▶ **What the task requires**
Single out the lines of the material that contain "change" and copy them.
-=-=-=-=-
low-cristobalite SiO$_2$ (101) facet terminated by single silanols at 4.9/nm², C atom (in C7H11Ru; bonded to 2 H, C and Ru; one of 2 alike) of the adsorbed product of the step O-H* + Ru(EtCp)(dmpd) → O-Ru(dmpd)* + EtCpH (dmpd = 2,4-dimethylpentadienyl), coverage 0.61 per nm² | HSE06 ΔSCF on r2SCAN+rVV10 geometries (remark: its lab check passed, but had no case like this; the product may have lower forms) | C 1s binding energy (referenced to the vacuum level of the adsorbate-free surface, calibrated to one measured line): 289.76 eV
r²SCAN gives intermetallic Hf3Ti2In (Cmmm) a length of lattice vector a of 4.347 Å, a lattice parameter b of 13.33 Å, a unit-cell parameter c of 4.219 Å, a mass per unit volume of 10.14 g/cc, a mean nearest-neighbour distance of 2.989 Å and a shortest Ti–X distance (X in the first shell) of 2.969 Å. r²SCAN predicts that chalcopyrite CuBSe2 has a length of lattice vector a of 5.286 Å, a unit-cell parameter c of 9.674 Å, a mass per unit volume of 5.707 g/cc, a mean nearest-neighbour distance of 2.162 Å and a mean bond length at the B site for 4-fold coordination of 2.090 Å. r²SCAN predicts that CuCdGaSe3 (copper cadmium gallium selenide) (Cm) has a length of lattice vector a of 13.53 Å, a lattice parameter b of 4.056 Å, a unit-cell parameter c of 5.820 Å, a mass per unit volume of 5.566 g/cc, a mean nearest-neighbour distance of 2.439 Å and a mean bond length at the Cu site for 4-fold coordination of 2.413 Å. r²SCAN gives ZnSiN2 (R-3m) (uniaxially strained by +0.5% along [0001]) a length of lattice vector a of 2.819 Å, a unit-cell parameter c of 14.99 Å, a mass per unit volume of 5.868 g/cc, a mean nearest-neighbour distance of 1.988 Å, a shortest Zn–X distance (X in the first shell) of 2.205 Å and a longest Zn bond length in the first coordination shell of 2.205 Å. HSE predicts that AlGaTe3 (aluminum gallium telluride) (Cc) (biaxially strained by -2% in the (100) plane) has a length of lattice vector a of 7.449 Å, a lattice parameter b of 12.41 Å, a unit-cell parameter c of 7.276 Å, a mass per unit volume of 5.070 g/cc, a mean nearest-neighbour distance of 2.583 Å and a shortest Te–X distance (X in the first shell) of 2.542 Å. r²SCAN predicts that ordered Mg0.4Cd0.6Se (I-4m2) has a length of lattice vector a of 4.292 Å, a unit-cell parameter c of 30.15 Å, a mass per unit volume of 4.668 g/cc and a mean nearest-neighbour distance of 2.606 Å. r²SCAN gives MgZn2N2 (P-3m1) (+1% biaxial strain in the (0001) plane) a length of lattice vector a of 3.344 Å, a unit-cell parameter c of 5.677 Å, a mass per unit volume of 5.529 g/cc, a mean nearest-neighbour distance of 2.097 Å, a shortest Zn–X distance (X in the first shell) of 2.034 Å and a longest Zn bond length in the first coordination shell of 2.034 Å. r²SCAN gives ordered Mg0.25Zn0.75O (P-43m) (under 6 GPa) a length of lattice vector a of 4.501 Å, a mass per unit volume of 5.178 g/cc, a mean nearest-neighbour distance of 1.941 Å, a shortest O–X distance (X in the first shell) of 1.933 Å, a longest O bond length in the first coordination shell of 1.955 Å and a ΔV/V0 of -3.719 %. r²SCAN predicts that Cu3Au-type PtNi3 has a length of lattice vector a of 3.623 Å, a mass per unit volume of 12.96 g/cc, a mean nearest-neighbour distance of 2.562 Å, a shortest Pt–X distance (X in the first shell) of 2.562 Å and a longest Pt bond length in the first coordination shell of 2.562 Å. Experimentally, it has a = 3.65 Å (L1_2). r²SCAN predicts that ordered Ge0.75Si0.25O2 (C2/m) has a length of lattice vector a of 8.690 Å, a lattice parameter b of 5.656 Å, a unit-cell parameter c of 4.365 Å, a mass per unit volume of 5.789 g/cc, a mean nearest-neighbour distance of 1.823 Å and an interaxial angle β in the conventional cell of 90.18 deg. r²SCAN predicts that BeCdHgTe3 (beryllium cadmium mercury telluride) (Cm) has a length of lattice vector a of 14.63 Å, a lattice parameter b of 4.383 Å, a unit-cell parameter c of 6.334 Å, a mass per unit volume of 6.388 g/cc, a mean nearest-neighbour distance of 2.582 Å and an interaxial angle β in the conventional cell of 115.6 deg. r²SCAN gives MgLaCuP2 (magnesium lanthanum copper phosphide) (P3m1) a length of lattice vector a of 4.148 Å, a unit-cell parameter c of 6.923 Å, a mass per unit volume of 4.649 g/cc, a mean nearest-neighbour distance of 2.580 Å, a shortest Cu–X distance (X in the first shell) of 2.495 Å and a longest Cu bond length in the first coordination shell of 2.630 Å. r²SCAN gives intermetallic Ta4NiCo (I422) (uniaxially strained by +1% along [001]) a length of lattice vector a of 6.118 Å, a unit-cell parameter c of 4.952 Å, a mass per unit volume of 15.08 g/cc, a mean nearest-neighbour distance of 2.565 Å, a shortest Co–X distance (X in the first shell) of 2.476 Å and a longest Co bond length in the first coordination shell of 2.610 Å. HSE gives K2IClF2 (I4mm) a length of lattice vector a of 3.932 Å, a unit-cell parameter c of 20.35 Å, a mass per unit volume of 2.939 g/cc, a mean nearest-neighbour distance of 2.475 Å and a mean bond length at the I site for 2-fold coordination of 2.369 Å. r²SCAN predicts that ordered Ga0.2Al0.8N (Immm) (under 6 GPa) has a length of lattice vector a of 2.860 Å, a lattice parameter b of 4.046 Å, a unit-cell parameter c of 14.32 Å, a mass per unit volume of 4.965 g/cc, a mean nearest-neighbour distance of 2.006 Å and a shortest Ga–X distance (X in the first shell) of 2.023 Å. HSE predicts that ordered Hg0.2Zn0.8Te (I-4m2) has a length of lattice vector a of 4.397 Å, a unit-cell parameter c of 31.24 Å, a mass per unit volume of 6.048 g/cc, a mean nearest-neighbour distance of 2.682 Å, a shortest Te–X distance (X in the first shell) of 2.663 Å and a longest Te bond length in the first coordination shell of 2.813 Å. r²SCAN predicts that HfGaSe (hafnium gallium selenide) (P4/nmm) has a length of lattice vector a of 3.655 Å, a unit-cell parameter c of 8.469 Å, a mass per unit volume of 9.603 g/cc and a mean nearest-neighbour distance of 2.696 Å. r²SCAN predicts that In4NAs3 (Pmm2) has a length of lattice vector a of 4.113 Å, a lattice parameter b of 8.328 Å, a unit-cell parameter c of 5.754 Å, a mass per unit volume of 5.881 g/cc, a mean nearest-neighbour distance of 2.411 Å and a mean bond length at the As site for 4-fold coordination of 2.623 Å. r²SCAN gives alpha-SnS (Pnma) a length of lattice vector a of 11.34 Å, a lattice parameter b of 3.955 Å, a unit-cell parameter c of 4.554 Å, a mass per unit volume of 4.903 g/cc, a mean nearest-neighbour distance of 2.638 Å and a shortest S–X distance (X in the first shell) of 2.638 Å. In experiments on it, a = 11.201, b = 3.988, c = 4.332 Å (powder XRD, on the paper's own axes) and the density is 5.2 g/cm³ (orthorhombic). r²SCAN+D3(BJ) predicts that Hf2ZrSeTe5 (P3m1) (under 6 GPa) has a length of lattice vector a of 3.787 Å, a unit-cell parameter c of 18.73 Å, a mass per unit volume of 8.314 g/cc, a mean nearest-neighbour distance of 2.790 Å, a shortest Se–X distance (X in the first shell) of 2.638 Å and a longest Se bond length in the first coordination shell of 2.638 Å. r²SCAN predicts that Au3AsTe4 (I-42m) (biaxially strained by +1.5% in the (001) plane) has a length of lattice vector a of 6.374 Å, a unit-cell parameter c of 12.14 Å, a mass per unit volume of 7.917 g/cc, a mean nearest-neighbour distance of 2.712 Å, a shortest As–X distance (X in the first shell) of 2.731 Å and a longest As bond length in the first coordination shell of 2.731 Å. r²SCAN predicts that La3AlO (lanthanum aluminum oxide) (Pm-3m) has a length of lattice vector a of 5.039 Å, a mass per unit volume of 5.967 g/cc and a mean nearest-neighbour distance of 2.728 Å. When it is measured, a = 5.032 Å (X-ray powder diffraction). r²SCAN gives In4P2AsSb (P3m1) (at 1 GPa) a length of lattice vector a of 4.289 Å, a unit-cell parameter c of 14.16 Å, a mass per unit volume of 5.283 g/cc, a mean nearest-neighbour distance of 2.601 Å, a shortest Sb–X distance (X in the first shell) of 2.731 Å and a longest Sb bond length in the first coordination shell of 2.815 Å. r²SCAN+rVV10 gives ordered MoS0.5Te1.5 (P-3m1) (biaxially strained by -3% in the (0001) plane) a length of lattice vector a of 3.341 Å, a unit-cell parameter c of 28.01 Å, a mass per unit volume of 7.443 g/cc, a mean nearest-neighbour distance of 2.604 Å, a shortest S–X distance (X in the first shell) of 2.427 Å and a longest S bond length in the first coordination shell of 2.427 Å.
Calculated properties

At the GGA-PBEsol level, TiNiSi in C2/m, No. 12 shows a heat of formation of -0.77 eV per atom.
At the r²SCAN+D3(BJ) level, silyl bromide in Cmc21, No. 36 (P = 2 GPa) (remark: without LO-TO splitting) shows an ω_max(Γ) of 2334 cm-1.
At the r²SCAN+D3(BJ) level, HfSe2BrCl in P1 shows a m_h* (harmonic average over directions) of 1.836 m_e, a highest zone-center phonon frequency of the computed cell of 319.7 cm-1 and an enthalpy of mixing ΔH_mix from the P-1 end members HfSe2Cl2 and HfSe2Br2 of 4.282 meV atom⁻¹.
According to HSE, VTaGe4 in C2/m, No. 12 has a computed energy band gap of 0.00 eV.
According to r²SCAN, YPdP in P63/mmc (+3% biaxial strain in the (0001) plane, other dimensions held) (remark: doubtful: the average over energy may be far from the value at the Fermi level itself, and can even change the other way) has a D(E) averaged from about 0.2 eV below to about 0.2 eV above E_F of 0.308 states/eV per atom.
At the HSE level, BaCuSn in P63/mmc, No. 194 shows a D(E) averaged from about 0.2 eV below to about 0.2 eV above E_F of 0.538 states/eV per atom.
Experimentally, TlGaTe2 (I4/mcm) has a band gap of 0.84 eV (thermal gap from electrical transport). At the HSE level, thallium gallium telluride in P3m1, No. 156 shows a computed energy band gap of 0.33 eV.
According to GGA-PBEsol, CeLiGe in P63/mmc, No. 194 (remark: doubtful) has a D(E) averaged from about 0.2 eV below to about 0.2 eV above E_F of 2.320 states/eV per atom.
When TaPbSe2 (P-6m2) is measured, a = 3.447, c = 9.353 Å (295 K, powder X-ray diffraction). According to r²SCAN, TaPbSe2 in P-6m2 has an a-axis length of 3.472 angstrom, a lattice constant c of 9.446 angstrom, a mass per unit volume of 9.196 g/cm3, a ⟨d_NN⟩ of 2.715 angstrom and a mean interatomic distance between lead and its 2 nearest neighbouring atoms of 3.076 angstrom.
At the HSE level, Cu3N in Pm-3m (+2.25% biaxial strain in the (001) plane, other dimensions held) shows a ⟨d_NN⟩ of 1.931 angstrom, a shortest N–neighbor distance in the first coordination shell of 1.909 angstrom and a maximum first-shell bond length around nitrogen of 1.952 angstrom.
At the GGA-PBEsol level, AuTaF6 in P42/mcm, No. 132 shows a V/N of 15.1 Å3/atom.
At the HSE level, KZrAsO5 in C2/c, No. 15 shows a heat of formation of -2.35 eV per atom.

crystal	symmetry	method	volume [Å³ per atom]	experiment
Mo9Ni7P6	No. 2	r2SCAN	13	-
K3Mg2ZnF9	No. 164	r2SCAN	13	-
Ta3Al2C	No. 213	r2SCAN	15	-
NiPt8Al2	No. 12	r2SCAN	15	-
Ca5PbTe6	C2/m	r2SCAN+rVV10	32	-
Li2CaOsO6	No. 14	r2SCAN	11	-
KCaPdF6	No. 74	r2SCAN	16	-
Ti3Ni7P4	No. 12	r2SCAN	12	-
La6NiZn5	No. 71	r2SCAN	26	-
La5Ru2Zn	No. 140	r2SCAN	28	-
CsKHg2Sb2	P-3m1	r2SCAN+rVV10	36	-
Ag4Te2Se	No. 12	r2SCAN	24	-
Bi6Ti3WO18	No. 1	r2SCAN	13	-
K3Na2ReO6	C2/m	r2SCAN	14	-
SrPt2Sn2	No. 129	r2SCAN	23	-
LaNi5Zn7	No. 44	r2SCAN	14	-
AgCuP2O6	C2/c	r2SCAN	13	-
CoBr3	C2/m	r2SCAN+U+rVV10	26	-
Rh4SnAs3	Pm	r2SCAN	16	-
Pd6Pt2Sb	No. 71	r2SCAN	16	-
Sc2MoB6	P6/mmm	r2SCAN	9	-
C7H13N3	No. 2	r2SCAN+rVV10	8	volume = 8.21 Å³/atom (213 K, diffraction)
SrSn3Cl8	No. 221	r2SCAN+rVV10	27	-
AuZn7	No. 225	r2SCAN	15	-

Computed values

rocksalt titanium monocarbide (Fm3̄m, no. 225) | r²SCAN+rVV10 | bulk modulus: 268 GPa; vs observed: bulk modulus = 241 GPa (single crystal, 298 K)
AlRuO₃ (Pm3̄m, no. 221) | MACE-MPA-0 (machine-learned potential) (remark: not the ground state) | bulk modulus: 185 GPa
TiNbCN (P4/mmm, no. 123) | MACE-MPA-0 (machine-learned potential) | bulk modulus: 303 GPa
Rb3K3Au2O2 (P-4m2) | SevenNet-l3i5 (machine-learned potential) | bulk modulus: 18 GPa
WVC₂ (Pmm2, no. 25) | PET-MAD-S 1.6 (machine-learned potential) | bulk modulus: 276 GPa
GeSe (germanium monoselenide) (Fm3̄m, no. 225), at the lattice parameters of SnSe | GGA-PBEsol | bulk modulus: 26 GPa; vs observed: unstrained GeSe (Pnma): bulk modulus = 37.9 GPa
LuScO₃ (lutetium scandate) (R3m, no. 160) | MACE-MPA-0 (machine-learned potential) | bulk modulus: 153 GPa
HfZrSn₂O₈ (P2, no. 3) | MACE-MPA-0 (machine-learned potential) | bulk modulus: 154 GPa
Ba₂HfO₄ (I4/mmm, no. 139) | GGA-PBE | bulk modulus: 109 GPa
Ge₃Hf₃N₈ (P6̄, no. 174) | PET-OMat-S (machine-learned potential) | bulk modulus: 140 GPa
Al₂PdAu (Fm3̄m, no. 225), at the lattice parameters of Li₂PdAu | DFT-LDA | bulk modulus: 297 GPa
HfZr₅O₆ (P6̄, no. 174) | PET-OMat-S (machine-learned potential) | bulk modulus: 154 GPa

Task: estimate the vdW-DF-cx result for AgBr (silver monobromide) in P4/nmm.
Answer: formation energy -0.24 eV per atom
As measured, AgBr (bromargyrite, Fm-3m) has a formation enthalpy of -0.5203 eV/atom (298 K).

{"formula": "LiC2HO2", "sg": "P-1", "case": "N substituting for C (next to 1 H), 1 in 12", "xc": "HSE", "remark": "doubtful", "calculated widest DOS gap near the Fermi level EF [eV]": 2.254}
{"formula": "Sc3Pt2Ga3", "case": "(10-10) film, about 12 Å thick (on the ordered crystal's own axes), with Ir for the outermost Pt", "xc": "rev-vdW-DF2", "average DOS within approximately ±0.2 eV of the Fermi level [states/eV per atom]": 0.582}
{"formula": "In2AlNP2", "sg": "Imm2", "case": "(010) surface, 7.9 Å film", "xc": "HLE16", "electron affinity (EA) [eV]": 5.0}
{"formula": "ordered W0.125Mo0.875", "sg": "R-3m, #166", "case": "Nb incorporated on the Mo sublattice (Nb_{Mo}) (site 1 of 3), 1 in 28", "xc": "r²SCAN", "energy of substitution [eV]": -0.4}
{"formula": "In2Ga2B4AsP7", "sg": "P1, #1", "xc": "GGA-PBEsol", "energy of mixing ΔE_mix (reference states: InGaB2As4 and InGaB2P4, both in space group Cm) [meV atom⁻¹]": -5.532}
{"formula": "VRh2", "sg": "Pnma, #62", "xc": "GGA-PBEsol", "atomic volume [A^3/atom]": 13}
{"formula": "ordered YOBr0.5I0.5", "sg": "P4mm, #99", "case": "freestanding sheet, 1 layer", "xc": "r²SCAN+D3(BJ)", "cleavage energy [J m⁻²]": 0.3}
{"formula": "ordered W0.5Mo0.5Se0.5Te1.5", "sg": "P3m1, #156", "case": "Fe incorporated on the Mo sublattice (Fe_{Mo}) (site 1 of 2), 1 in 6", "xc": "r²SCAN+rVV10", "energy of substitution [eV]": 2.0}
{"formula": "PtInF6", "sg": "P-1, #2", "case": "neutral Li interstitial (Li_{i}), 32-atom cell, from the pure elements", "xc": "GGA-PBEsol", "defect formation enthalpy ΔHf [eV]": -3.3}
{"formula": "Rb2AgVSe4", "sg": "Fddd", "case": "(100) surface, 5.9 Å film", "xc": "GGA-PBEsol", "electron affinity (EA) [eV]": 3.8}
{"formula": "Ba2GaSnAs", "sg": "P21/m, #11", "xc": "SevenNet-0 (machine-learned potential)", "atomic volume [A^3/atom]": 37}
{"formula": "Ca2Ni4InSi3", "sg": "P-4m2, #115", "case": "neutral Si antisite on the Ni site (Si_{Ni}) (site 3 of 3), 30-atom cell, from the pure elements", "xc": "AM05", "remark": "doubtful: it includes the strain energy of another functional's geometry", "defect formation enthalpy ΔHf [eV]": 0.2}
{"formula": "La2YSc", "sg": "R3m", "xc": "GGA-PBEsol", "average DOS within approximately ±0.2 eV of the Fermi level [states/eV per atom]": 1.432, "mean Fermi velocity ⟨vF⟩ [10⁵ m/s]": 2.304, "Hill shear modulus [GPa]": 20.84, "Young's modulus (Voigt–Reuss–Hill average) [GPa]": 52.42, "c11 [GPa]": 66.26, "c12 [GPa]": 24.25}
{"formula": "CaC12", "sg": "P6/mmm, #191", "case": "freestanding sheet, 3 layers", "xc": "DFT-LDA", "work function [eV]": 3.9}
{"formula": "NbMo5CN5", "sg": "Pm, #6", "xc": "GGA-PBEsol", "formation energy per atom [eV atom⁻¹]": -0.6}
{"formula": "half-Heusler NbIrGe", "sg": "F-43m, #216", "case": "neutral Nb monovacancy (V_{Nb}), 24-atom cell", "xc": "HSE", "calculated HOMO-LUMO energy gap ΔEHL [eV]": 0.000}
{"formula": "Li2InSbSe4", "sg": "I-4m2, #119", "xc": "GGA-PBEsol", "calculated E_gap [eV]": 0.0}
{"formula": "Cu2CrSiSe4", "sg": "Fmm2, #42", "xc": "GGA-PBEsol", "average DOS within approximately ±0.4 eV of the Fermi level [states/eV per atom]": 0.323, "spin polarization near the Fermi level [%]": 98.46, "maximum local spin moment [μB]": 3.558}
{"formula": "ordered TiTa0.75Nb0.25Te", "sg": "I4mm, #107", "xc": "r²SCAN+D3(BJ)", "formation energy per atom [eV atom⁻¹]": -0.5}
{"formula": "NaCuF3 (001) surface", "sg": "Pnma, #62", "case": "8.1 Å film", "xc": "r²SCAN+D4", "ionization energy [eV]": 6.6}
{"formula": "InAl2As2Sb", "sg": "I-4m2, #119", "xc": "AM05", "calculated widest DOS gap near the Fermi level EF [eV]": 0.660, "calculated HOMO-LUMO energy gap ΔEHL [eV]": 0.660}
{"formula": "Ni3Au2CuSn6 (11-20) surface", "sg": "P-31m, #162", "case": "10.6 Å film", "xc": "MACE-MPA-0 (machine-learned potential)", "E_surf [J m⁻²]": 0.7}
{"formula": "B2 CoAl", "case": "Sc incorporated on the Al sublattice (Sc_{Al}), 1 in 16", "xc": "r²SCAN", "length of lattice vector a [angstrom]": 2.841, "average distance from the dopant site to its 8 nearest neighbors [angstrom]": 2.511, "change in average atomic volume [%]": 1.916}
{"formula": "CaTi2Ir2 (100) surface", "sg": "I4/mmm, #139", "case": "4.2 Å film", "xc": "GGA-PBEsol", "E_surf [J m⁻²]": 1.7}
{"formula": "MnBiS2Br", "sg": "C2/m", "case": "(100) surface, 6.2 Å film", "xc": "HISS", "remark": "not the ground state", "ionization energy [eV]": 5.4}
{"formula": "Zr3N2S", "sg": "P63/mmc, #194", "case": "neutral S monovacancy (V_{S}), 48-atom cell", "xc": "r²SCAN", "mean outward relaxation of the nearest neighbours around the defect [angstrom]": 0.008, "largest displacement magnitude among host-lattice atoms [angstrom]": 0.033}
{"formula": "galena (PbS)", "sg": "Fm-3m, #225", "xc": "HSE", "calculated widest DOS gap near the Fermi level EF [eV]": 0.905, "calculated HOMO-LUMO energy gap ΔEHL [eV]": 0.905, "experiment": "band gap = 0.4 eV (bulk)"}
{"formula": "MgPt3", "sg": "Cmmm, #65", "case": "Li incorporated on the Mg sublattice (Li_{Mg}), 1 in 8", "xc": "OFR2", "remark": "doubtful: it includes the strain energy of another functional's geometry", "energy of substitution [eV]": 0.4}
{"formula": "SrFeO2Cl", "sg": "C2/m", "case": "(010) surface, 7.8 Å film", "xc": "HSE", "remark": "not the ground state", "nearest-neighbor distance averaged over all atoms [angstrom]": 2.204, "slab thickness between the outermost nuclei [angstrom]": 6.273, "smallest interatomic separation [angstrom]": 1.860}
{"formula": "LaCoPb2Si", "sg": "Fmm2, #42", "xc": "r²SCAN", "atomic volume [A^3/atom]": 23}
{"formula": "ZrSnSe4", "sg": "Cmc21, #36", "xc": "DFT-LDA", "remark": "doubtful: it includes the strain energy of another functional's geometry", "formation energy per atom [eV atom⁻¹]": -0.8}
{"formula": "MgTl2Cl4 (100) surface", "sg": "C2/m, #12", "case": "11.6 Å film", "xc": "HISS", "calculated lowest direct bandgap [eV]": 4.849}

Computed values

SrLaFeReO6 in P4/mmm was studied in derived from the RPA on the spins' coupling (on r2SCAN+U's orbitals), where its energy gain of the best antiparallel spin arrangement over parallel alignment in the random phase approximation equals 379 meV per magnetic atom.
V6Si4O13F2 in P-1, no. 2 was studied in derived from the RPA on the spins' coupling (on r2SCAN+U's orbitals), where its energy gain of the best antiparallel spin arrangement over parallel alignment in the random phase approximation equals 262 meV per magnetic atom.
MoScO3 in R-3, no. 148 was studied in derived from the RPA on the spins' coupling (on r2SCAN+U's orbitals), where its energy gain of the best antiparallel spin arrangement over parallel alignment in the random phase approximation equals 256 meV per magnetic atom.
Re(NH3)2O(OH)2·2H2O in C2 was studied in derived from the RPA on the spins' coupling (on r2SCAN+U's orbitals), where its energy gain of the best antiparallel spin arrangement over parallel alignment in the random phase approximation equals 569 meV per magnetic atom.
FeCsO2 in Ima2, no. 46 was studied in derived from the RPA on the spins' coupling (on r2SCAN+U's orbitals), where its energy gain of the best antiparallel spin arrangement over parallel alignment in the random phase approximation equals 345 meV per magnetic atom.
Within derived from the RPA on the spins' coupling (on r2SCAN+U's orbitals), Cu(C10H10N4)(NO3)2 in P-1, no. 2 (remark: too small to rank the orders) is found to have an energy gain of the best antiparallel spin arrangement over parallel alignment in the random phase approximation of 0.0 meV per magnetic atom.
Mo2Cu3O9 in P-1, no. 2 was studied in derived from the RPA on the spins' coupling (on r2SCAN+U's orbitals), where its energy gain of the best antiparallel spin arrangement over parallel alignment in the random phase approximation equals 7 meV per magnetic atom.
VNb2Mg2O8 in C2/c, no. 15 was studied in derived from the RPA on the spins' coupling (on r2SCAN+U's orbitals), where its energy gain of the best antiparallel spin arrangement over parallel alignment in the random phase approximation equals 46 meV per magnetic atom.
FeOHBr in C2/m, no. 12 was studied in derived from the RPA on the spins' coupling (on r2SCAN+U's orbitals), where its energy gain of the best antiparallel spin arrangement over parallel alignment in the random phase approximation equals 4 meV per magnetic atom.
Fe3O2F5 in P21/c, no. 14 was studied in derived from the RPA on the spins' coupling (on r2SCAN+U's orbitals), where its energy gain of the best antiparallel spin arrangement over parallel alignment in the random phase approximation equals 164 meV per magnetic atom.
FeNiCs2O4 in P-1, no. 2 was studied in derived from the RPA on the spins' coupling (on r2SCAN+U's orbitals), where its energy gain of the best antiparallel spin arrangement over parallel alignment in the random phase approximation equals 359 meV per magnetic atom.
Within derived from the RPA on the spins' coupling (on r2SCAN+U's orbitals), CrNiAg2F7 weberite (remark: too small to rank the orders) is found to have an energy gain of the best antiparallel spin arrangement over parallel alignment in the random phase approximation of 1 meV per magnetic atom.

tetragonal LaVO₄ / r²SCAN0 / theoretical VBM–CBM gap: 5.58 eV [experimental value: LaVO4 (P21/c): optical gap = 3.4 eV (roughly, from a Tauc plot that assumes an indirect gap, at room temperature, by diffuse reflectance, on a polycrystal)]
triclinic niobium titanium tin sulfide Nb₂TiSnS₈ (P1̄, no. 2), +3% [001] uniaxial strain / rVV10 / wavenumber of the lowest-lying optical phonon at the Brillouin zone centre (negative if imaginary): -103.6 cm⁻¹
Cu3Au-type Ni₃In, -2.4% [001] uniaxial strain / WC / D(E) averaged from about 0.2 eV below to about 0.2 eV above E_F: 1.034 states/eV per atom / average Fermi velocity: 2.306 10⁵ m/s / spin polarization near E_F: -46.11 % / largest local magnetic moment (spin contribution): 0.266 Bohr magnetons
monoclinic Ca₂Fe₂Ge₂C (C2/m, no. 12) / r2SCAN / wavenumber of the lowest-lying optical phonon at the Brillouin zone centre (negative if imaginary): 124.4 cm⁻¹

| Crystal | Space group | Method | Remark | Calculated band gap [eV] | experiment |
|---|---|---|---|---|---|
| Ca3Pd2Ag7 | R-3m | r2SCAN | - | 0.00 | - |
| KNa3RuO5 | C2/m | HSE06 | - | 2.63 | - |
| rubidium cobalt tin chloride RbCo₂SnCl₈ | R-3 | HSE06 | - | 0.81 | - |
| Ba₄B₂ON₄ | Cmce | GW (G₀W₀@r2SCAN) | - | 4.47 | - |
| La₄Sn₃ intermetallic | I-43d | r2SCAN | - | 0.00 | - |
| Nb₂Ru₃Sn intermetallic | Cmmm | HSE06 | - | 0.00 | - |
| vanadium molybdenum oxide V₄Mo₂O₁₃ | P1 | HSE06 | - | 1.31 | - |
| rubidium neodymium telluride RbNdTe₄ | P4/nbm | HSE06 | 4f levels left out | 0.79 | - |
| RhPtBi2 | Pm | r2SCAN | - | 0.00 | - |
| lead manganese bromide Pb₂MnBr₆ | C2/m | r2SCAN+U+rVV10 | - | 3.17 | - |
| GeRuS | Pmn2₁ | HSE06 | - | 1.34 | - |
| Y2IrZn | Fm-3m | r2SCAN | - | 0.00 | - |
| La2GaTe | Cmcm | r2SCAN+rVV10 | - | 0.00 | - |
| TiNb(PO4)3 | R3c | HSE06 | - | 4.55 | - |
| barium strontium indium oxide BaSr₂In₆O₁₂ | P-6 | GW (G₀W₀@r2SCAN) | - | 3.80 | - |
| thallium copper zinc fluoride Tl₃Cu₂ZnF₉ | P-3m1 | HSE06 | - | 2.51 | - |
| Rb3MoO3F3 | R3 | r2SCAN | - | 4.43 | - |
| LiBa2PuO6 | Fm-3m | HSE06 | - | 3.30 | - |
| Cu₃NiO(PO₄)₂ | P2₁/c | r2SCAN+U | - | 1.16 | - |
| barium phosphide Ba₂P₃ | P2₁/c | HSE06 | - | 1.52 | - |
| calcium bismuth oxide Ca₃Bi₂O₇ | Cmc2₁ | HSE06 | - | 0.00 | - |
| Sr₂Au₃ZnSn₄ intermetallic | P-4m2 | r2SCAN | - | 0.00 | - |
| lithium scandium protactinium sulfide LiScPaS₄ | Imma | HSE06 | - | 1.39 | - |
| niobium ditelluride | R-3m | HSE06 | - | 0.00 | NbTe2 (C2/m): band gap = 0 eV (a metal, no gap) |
-=-=-=-=-
▶ **Problem solution**
According to r²SCAN, YPdP in P63/mmc (+3% biaxial strain in the (0001) plane, other dimensions held) (remark: doubtful: the average over energy may be far from the value at the Fermi level itself, and can even change the other way) has a D(E) averaged from about 0.2 eV below to about 0.2 eV above E_F of 0.308 states/eV per atom.
{"formula": "B2 CoAl", "case": "Sc incorporated on the Al sublattice (Sc_{Al}), 1 in 16", "xc": "r²SCAN", "length of lattice vector a [angstrom]": 2.841, "average distance from the dopant site to its 8 nearest neighbors [angstrom]": 2.511, "change in average atomic volume [%]": 1.916}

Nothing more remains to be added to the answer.